Some of Rodriguez’s most formative memories came from summers spent in San Francisco and winters in the The Bronx, where they experienced the richness of diverse communities, Brown traditions, and cultural belonging that had been absent from daily life in Maryland. Those experiences would later influence both their artistic voice and personal identity.

Rodriguez continued their artistic training at University of the Arts, studying Acting and Film and expanding their creative foundation, through theatre, music, and performance.

Inspired by the radical artistry and visibility of queer icons from the 1960s, 1970s and 1980s, Rodriguez developed an artistic identity rooted in boldness, authenticity, and camp. Their perspective as a Latine, queer performer informs work that embraces individuality, challenges convention, and celebrates self-expression unapologetically.

Unapologetically Brown. Unapologetically queer. And always fully themselves.

ARTIST STATEMENT

I am a Non-Binary, Latine performer based in New York City, driven by the friction and harmony between past and present. My work lives at the intersection of reverence and rebellion—celebrating what has come before while challenging who it was made for. A graduate of the University of the Arts in Philadelphia, I’ve carried with me an enduring curiosity for the bold, the brand new, and the well-loved.
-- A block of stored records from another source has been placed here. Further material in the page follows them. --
Calculated properties

formula & space group & method & remark & B/G & longitudinal acoustic velocity [km/s] & shear wave velocity [km/s] & mean acoustic wave velocity [km/s] & T$_{Debye}$ [K] & minimum phonon thermal conductivity [W m⁻¹ K⁻¹] \\
\hline
Ti$_{5}$FeCo$_{6}$ & Immm & r²SCAN & metallic, and in good metals electrons carry most of the heat & 1.76 & 6.52 & 3.71 & 4.12 & 522 & 1.4 \\
C$_{7}$H$_{13}$N$_{3}$O$_{3}$ & P2$_{1}$ & r2SCAN+rVV10 & - & 2.18 & 4.09 & 2.18 & 2.44 & 358 & 1.1 \\
BaCuCrS$_{3}$ & P2$_{1}$/m & r²SCAN & - & 1.77 & 4.84 & 2.75 & 3.05 & 332 & 0.77 \\
TaMnRuSi & F-43m & r²SCAN & - & 2.03 & 6.31 & 3.44 & 3.84 & 482 & 1.3 \\
Ti$_{4}$CoNiP$_{2}$ & Pm & r²SCAN & metallic, and in good metals electrons carry most of the heat & 1.90 & 7.32 & 4.07 & 4.53 & 562 & 1.5 \\
Ag$_{5}$SbO$_{4}$ & C2/m & r²SCAN & metallic, and in good metals electrons carry most of the heat & 5.45 & 3.90 & 1.50 & 1.70 & 209 & 0.65 \\
HfCoNiZn & F-43m & r²SCAN & metallic, and in good metals electrons carry most of the heat & 2.25 & 4.83 & 2.55 & 2.86 & 356 & 0.97 \\
NpSe$_{2}$Br$_{2}$ & C2/m & r2SCAN+rVV10 & - & 1.82 & 2.24 & 1.26 & 1.40 & 133 & 0.27 \\
NaSr$_{2}$AlP$_{3}$ & C2/m & r²SCAN & - & 1.51 & 5.46 & 3.23 & 3.58 & 370 & 0.80 \\
Ba5Ga2Al3Ge & P-6m2 & r²SCAN & metallic, and in good metals electrons carry most of the heat & 1.58 & 3.63 & 2.13 & 2.36 & 225 & 0.45 \\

My practice is rooted in collaboration and community. I am particularly drawn to the creation of new work that interrogates dominant narratives, often reframing them through a queer, brown lens. This lens is not just a perspective—it’s a reclamation. It allows me to explore history not as something fixed, but as something alive, capable of transformation.

Whether performing, devising, or developing stories, I approach my craft with a deep sense of responsibility and joy: to honor those who came before, to amplify voices too often erased, and to carve space for complexity, contradiction, and care.